Soon after gaining office, Nixon and his National Security Advisor, Henry Kissinger, initiated the large-scale bombing of Cambodia. Resuming the bombing of North Vietnam was not an option given the ongoing peace negotiations, but Nixon was anxious to hinder the Communist supply lines through Laos and Cambodia and provide the North with a clear sign of his reluctance to accept peace at any price. While the sporadic bombing of Laos continued, Operation Menu was a fourteen-month secret bombing campaign against supply lines and enclaves in Cambodia. It was followed by a 30,000-man invasion of Cambodia in April 1970, which aimed to destroy the Central Office of South Vietnam, believed to be the Viet Cong command centre in Indochina.

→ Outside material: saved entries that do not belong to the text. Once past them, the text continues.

# Properties predicted by machine learning for materials that may not exist (not simulated directly)

When YPdCu<sub>2</sub> [Pnma, No. 62] is calculated with ML-r2SCAN, the permittivity at 633 nm (ε2) is 16.7. When Ca<sub>2</sub>Pt<sub>2</sub>ZnRu [Ibam, No. 72] is calculated with ML-r2SCAN, the permittivity at 633 nm (ε1) is -1.7. We ran ML-r2SCAN on BaSrLa2Mg8Pt4 [C2/m] and found that its least unscreened plasma energy over polarisations is 2.11 eV. We ran ML-r2SCAN on sodalite-type Sr<sub>4</sub>Al<sub>6</sub>O<sub>12</sub>Se and found that its largest shear d is 13.2 pC/N. We ran ML-r2SCAN+rVV10 on Sr<sub>5</sub>Sb<sub>4</sub> [Cmce, No. 64] and found that its highest phonon frequency is 173 cm-1. We ran ML-r2SCAN+rVV10 on C10H6PtN4NiS4 [P42/mmc] and found that its elastic constant (C33) is 40 GPa. When CuWB [Cmcm, No. 63] is calculated with ML-r2SCAN, the daylight through a 10 nm film is 20.2 %. When Ca<sub>2</sub>La<sub>8</sub>Mg<sub>13</sub>Al<sub>26</sub> [P4/mmm, No. 123] is calculated with ML-r2SCAN, the volume is 22.2 Å³/atom. When ZnGaAl [P3m1, No. 156] is calculated with ML-r2SCAN, the permittivity at 633 nm (ε1) is -49.1. When Y8GaAl7O24 [P-1] is calculated with ML-r2SCAN shifted to the HSE06 gap, the birefringence at 589 nm is 0.0241. When Mg<sub>2</sub>Zn<sub>2</sub>TeSe<sub>3</sub> [C2/c, No. 15] is calculated with ML-GW (G0W0 from r2SCAN), the estimated least direct gap is 3.29 eV. When LiK2AgSe2 [Ibam] is calculated with ML-r2SCAN+rVV10 shifted to the HSE06 gap, the onset of direct absorption at 10 per μm is 3.49 eV.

Estimates from a network trained on simulations for possibly hypothetical materials (not simulated directly).

ML-r²SCAN predicts that CB (#141) has a resistivity times mean free path along worst axis of 40 ×10⁻¹⁶ Ω m².
ML-r²SCAN predicts that Sc3Co4Zn (#166) has a resistivity times mean free path along worst axis of 23 ×10⁻¹⁶ Ω m².
ML-r²SCAN gives CaLa14SnAs4Au (R-3) a resistivity times mean free path along worst axis of 50 ×10⁻¹⁶ Ω m².
ML-r²SCAN predicts that Zr2Rh3Sn2 (#166) has a resistivity times mean free path along worst axis of 40 ×10⁻¹⁶ Ω m².
ML-r²SCAN gives CaZn4As3 (#62) a resistivity times mean free path along worst axis of 182 ×10⁻¹⁶ Ω m².
ML-r²SCAN gives MnZnGa (#62) a resistivity times mean free path along worst axis of 25 ×10⁻¹⁶ Ω m².
ML-r²SCAN predicts that TiFeSc (#74) has a resistivity times mean free path along worst axis of 21 ×10⁻¹⁶ Ω m².
ML-r²SCAN gives YIrZn3 (#129) a resistivity times mean free path along worst axis of 21 ×10⁻¹⁶ Ω m².
ML-r²SCAN predicts that V6CrSn (Pmmm) has a resistivity times mean free path along worst axis of 27 ×10⁻¹⁶ Ω m².
ML-r²SCAN predicts that LaSc4In5 (#123) has a resistivity times mean free path along worst axis of 54 ×10⁻¹⁶ Ω m².
ML-r²SCAN gives PdSb5 (#65) a resistivity times mean free path along worst axis of 18 ×10⁻¹⁶ Ω m².
ML-r²SCAN predicts that Y2Rh2Mn (#127) has a resistivity times mean free path along worst axis of 28 ×10⁻¹⁶ Ω m².
ML-r²SCAN gives Lu5ZnCu3Ni2 (#44) a resistivity times mean free path along worst axis of 26 ×10⁻¹⁶ Ω m².
ML-r²SCAN gives Si4SbAs5 (#139) a resistivity times mean free path along worst axis of 47 ×10⁻¹⁶ Ω m².
ML-r²SCAN+rVV10 predicts that KBa3Si2Bi5 (#71) has a resistivity times mean free path along worst axis of 195 ×10⁻¹⁶ Ω m².
ML-r²SCAN gives HfAg2Ge2 (#176) a resistivity times mean free path along worst axis of 28 ×10⁻¹⁶ Ω m².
Predictions of a model fitted to DFT

Task: estimate the ML-r2SCAN+U result for the (0 1 0) surface plane of Ti₅Mn₃CaSr₇O₂₄ (space group Cm).
Answer: valence band maximum below the vacuum level 6.31 eV

Task: estimate the ML-DFT-PBEsol result for the (0 1 0) surface plane of GaScS₃ (space group Cc).
Answer: valence band maximum below the vacuum level 6.41 eV

Task: estimate the ML-r2SCAN+rVV10 result for the (001) surface of CsAcSnS3 (space group P21/m).
Answer: valence band maximum below the vacuum level 3.53 eV

Task: estimate the ML-DFT-r2SCAN result for the (0 0 1) surface plane of TaSiO₅ (space group P4/n).
Answer: valence band maximum below the vacuum level 8.28 eV

Q: What does ML-r2SCAN+rVV10 give for the (111) surface of HgAl2GeSb4 (space group I-42m)?
A: The valence band maximum below the vacuum level is 4.85 eV.

Task: estimate the ML-DFT-r2SCAN result for the (1 1 0) surface plane of GaBeSiN₃ (space group Cc).
Answer: valence band maximum below the vacuum level 6.10 eV

Q: What does ML-DFT-r2SCAN give for the (1 1 0) surface plane of Co₂Ti₂GeTe (space group P4̄m2)?
A: The valence band maximum below the vacuum level is 4.09 eV.

Q: What does ML-r2SCAN+U give for the (1 1 0) surface plane of PtCuO₃ (space group Pmn2₁)?
A: The valence band maximum below the vacuum level is 6.42 eV.

Task: estimate the ML-DFT-r2SCAN result for the (1 0 0) surface plane of sodium metagermanate (space group Cmc2₁).
Answer: valence band maximum below the vacuum level 5.06 eV

Q: What does ML-r2SCAN+rVV10 give for the (101̄0) surface plane of LaBTeO₅ (space group P3̄1m)?
A: The valence band maximum below the vacuum level is 6.30 eV.

Q: What does ML-DFT-r2SCAN give for the (1 2 0) surface plane of SnTh₅S₁₂ (space group Pca2₁)?
A: The valence band maximum below the vacuum level is 5.81 eV.

Task: estimate the ML-r2SCAN+rVV10 result for the (1 0 0) surface plane of NaH₂F₃ (space group Pnma).
Answer: valence band maximum below the vacuum level 9.07 eV

Q: What does ML-DFT-r2SCAN give for the (0 2 1) surface plane of orthorhombic lanthanum orthotantalate?
A: The valence band maximum below the vacuum level is 6.18 eV.

Q: What does ML-r2SCAN+rVV10 give for the (1 0 1) surface plane of Cd₂SiTe₄ (space group I4̄2m)?
A: The valence band maximum below the vacuum level is 5.54 eV.

Q: What does ML-DFT-r2SCAN give for the (101̄0) surface plane of Cr₂TlKO₈ (space group P3̄)?
A: The valence band maximum below the vacuum level is 8.21 eV.

Q: What does ML-DFT-r2SCAN give for the (1 1 0) surface plane of Ga₅Pr₃O₁₂ garnet (remark: 4f levels left out)?
A: The valence band maximum below the vacuum level is 5.90 eV.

* In7AlP8 (F-43m), In migration by the interstitial mechanism, charge: 3, path: the easiest: ML-r2SCAN+rVV10 on a learned potential's paths activation barrier for hopping 0.96 eV
* YRh5–CdZnTe2(001) interface: ML-r2SCAN interfacial energy per unit area (γ_int) -0.33 J m⁻²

Estimates from a network trained on simulations.

Ga23Fe6 (R3m) by ML-DFT-r2SCAN -> energy of formation 0.01 eV/atom
orthorhombic HfSnS3 (#62), neutral S vacancy, S-rich chemical potentials by ML-DFT-r2SCAN -> defect formation energy 2.92 eV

Formula	Space group	System	Method	Remark	Transition level above valence band (+1/0) [eV]
Mg2GeI6	P-31m	Gd on Mg's site	ML-r2SCAN+rVV10 with HSE06 band edges	further charges may be stable; 4f levels left out	2.57
Ca$_2$MgO$_3$	P$\bar{3}$m1, #164	substitutional Th on the Mg site	ML-r2SCAN with HSE06 band edges	further charges may be stable	5.42
BLi$_3$S$_3$	Pnma, #62	substitutional Fe on the Li site	ML-r2SCAN with HSE06 band edges	further charges may be stable	2.46
CMgN$_2$	R$\bar{3}$m, #166	substitutional Se on the Mg site	ML-r2SCAN with HSE06 band edges	further charges may be stable	1.38
K2SrP4O12	I-4	N on O's site	ML-r2SCAN with HSE06 band edges	further charges may be stable	0.48
BiInO$_3$	Pnma, #62	substitutional Sn on the Bi site	ML-r2SCAN with HSE06 band edges	further charges may be stable	2.05
Cd$_2$HgMgO$_4$	I$\bar{4}$, #82	substitutional Sn on the Cd site	ML-hybrid DFT (HSE06)	further charges may be stable	1.38
Cd$_3$Te$_4$Zn	P$\bar{4}$m2, #115	interstitial Cd	ML-hybrid DFT (HSE06)	further charges may be stable	1.47
HfS$_3$Sn	Pnma, #62	substitutional Nb on the Hf site	ML-hybrid DFT (HSE06)	further charges may be stable	0.75
Zn3BeO4	Pmn21	Cl on O's site	ML-r2SCAN with HSE06 band edges	further charges may be stable	3.47
As$_2$CaZn$_2$	P$\bar{3}$m1, #164	substitutional vanadium on the Zn site	ML-hybrid DFT (HSE06)	further charges may be stable	0.25
AlBiO$_3$	P2$_1$2$_1$2$_1$, #19	interstitial Al	ML-r2SCAN with HSE06 band edges	further charges may be stable	3.74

Predictions of a model fitted to DFT for real and hypothetical materials

Crystal  Space group  Method  E_f [eV atom⁻¹]
In1 N2 Sc1  #143  ML-DFT-r2SCAN  -1.00
MnGa2IrO6  P-1  ML-r²SCAN+U  -1.75
Nb3 O30 Ti6 V10  #164  ML-r²SCAN+U  -2.81
Sr3Ce2Ga4FeO15  Fdd2  ML-r²SCAN+U  -2.73
Y6RuIn2  Pmm2  ML-DFT-r2SCAN  -0.42
Ge1 S32 Sn15  #166  ML-DFT-r2SCAN  -0.46
Ba2 Ca1 Mg3 S4  #123  ML-DFT-r2SCAN  -1.64
C2H10As2Br2O4  #15  ML-r²SCAN+rVV10  -0.63
La6 Pt2 Sc1 Zn1  #12  ML-DFT-r2SCAN  -0.55
Cs4 Ga2 S1 Te6  #122  ML-HSE06+D3  -0.87
Al35 As18 Mo1 P18  #6  ML-DFT-r2SCAN  -0.62
Bi2 Ca1 O1 Pb3  #139  ML-r²SCAN+rVV10  -0.74
Br4 K1 P3  #14  ML-r²SCAN+rVV10  -0.68
Hg2 Rh5 Si1 Ti7  #12  ML-DFT-r2SCAN  -0.63
CsRbVSe3  C2/m  ML-r²SCAN+rVV10  -1.26
B1 Rh3 Sc3 Zn2  #189  ML-DFT-r2SCAN  -0.77
Co1 Gd1 Na1 O6 W1  #4  ML-r²SCAN+U  -2.51
Ba2 P3 Pt3  #71  ML-DFT-r2SCAN  -1.04
Ba3 Bi2 Rh4 Sb2  #164  ML-DFT-r2SCAN  -0.66
Ca1 O6 V2  #12  ML-r²SCAN+U+rVV10  -2.70
Mg2 Pt1 Sc1  #63  ML-DFT-r2SCAN  -0.70
Nb2 S1 Te2  #1  ML-DFT-r2SCAN  -0.81
Nb1 Te4 V1  #10  ML-r²SCAN+rVV10  -0.49
Al1 F6 Sr1 V1  #74  ML-r²SCAN+U  -3.61
Cu2 Rb1 S3  #63  ML-DFT-r2SCAN  -0.55
Mn3Pd12Al  P4/mmm  ML-DFT-r2SCAN  -0.42
Bi1 Ga1 S6 Y2  #11  ML-r²SCAN+rVV10  -1.50
Ga3 Te5 Tl6  #1  ML-r²SCAN+rVV10  -0.28
SrLu2Si6Ni5S2  P-43m  ML-DFT-r2SCAN  -0.84
Th2Nb11Tl3Pd4  Ia-3  ML-DFT-PBEsol  -0.11
Ag1 F2 Mn1 S1  #111  ML-DFT-r2SCAN  -1.61
Ca2 Ni1 Si2  #12  ML-DFT-r2SCAN  -0.54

Nixon took the US bombing campaign to new levels in 1972. Faced with the imminent collapse of South Vietnam in the face of the NVA Easter Offensive, he launched the Linebacker campaign, returning the focus to North Vietnam with over 18,000 sorties flown from 16 April–30 June. Unlike Rolling Thunder, operational targets were decided by local commanders, and restrictions on targets were removed. In addition, Nixon went another step further than Johnson and gave permission for Haiphong Harbour to be mined on 8 May, thus restricting the enemy’s sea-based supply line. Linebacker ‘I’ proved to be simply the warm-up for Linebacker II, an unprecedented eleven-day bombing of the North’s main industrial areas around Hanoi and Haiphong which started on 18 December. The ‘Christmas Bombing’ inflicted 1,600 civilian deaths, but cost the US 27 aircraft and 43 airmen. Nixon and Kissinger claimed that the effects of this campaign brought the North back to the negotiating table: most historians disagree.

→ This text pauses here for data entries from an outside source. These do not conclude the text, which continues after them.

# Properties predicted by machine learning for possibly hypothetical materials

Crystal	Symmetry	Method	Cohesive energy per atom [eV/atom]
tetragonal K2SBr4	No. 123	ML-r2SCAN+rVV10	2.68
rhombohedral InGeSiAs	No. 160	ML-r2SCAN+rVV10	3.72
monoclinic SrMg3In2	No. 12	ML-r2SCAN	2.22
HfZr6Zn2OsRu3O3	R3m	ML-r2SCAN	6.42
orthorhombic In3Ir4Si4	No. 17	ML-r2SCAN	5.44
orthorhombic CoZrB4	No. 55	ML-r2SCAN	6.49
Ba4InBi	C2/c	ML-r2SCAN	2.81
hexagonal Y3MgCu2Ge6Pd10	No. 191	ML-r2SCAN	4.60
monoclinic Cs16Si7CSe8S16	No. 8	ML-r2SCAN+rVV10	3.75
trigonal Ni2Mo2Te5	No. 149	ML-r2SCAN+rVV10	4.03
hexagonal ScVGa	No. 190	ML-r2SCAN	4.24
rhombohedral LiBa3PdO6	No. 167	ML-r2SCAN	4.73
monoclinic Ni2Pt	No. 11	ML-r2SCAN	5.08
cubic HfNiZnGa	No. 216	ML-r2SCAN	4.22
BiY3Zr5C9	P63mc	ML-r2SCAN+rVV10	7.01
trigonal K3LaSb2O6	No. 164	ML-r2SCAN	4.54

A fitted model's guesses for materials that may not exist.

With ML-r2SCAN, we obtain for the (012) surface of NaZn3AlSe5 (P1) a surface formation energy of 0.39 J/m².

ML estimates for real and hypothetical materials

crystal & space group & theory & average linear CTE at 300 K (r2SCAN) [10⁻⁶/K] \\
\hline
Y5IrSi2 & Pnma & ML-r²SCAN, quasi-harmonic to first order & 9.9 \\
La3Zr2As3Pt & P4_2mc & ML-r²SCAN, quasi-harmonic to first order & 9.3 \\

glassy In₀.₇₃Mg₀.₂₃Ge₀.₀₄O₁.₄₁ was studied in ML-r²SCAN+rVV10 (remark: a learned potential made the glass), where its E_form equals -1.99 eV/atom.
glassy Mg₀.₅Hf₀.₃₈Zr₀.₀₇La₀.₀₅O₁.₄₈ was studied in ML-r²SCAN+rVV10 (remark: a learned potential made the glass), where its E_form equals -3.39 eV/atom.
glassy Si₀.₈₁Al₀.₁₁Na₀.₀₈O₁.₈₂ was studied in ML-r²SCAN+rVV10 (remark: a learned potential made the glass), where its E_form equals -2.97 eV/atom.
Within ML-r²SCAN+rVV10, glassy La₀.₆₆Te₀.₃₄O₁.₆₇ (remark: a learned potential made the glass) is found to have an E_form of -2.79 eV/atom.
amorphous La74Al26 oxide was studied in ML-r²SCAN+rVV10 (remark: a learned potential made the glass), where its E_form equals -3.60 eV/atom.
Within ML-r²SCAN+rVV10, glassy Fe₀.₃₁Ge₀.₄₄Se₀.₂₅ (remark: a learned potential made the glass) is found to have an E_form of 0.03 eV/atom.
amorphous W50N18Al16Ir16 was studied in ML-r²SCAN (remark: a learned potential made the glass), where its E_form equals -0.03 eV/atom.
Within ML-r²SCAN+rVV10, glassy Zn₀.₄₉Al₀.₁₉La₀.₁₆Bi₀.₁₆O₁.₂₅ (remark: a learned potential made the glass) is found to have an E_form of -2.25 eV/atom.
amorphous Zn88Sn12 oxide was studied in ML-r²SCAN+rVV10 (remark: a learned potential made the glass), where its E_form equals -1.58 eV/atom.
Within ML-r²SCAN+rVV10, glassy In₀.₂₆As₀.₂Se₀.₅₄ (remark: a learned potential made the glass) is found to have an E_form of -0.37 eV/atom.
Within ML-r²SCAN+rVV10, glassy Sn₀.₅In₀.₃₈Ga₀.₁₂Ox (remark: a learned potential made the glass) is found to have an E_form of -1.79 eV/atom.
glassy Ta₀.₅Ti₀.₃₃Zr₀.₁₇O₂.₂₅ was studied in ML-r²SCAN+rVV10 (remark: a learned potential made the glass), where its E_form equals -3.21 eV/atom.
glassy Ca₀.₆₈Mo₀.₀₆N₀.₂₆ was studied in ML-r²SCAN (remark: a learned potential made the glass), where its E_form equals -0.45 eV/atom.
Within ML-r²SCAN+rVV10, amorphous In53Zn25Ga14Sn8 oxide (remark: a learned potential made the glass) is found to have an E_form of -1.76 eV/atom.
amorphous Hf65Si35 oxide was studied in ML-r²SCAN+rVV10 (remark: a learned potential made the glass), where its E_form equals -3.43 eV/atom.
glassy Ga₀.₆₉H₀.₃₁ (1.839 g/cc) was studied in ML-r²SCAN+rVV10 (remark: a learned potential made the glass), where its E_form equals 0.07 eV/atom.
Within ML-r²SCAN+rVV10, glassy In₀.₅₂Ga₀.₃Ti₀.₀₉Al₀.₀₉O₁.₅₅ (remark: a learned potential made the glass) is found to have an E_form of -2.12 eV/atom.
amorphous Al61Ca39 oxide was studied in ML-r²SCAN+rVV10 (remark: a learned potential made the glass), where its E_form equals -3.28 eV/atom.
melt-quenched amorphous Zr₀.₈₇In₀.₁₃ was studied in ML-r²SCAN+rVV10 (remark: a learned potential made the glass), where its E_form equals 0.00 eV/atom.
Within ML-r²SCAN+rVV10, glassy Si-H (7 at.% H, balance Si, 2.238 g/cc) (remark: a learned potential made the glass) is found to have an E_form of 0.27 eV/atom.
melt-quenched amorphous Fe₀.₆₃Ta₀.₂₃Si₀.₁₄ was studied in ML-r²SCAN (remark: a learned potential made the glass), where its E_form equals -0.01 eV/atom.
Within ML-r²SCAN+rVV10, amorphous As30Se48Te22 (remark: a learned potential made the glass) is found to have an E_form of 0.02 eV/atom.
amorphous Zr64Na36 was studied in ML-r²SCAN (remark: a learned potential made the glass), where its E_form equals 0.25 eV/atom.
Within ML-r²SCAN+rVV10, glassy La₀.₇₇Al₀.₂₃O₁.₅ (remark: a learned potential made the glass) is found to have an E_form of -3.61 eV/atom.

Nixon’s policy of escalation was arguably merely a cover for his main objective: the withdrawal of US troops from Vietnam. He announced the first withdrawal of US troops in June 1969, and on 3 November 1969 he announced his programme of Vietnamization: from this point on, responsibility for fighting the war would be gradually returned to the ARVN. While US troop levels fell to approximately 375,000 by summer 1971, training and funding of the ARVN increased. However, although the ARVN fought bravely on many fronts in Easter 1972, the need to call upon US air power illustrates the failure of Vietnamization as a realistic strategy for defending South Vietnam.

Perhaps the most ingenious element of Nixon’s approach was to combine the large-scale escalation with regular back-channel diplomacy with the North, and attempts to use warmer relations with both the Soviet Union and China to end the war. Bypassing even his own Secretary of State, William Rogers, he relied on Kissinger to negotiate with the North, while his own brand of shuttle diplomacy, visiting Beijing and Moscow in 1972, helped influence both countries to apply pressure to their communist ally in the North.

In spite of his success in keeping the North at the negotiating table, and getting them to accept a peace deal in January 1973, Nixon’s complex plan did not succeed in containing Communism in South East Asia. The main terms of the Paris Peace Agreement represented a humiliating retreat by the US from their position in 1965. While US troops would withdraw unilaterally, a National Council of National Reconciliation and Concord was to be set up to plan elections in the South, thus paving the way for possible future reunification. Meanwhile, as Congress passed the War Powers Act, preventing the President from declaring war without congressional approval, and blocked all funds for future use in Indochina, the USSR continued to arm North Vietnam. Thieu’s days as President of an independent South Vietnam were numbered.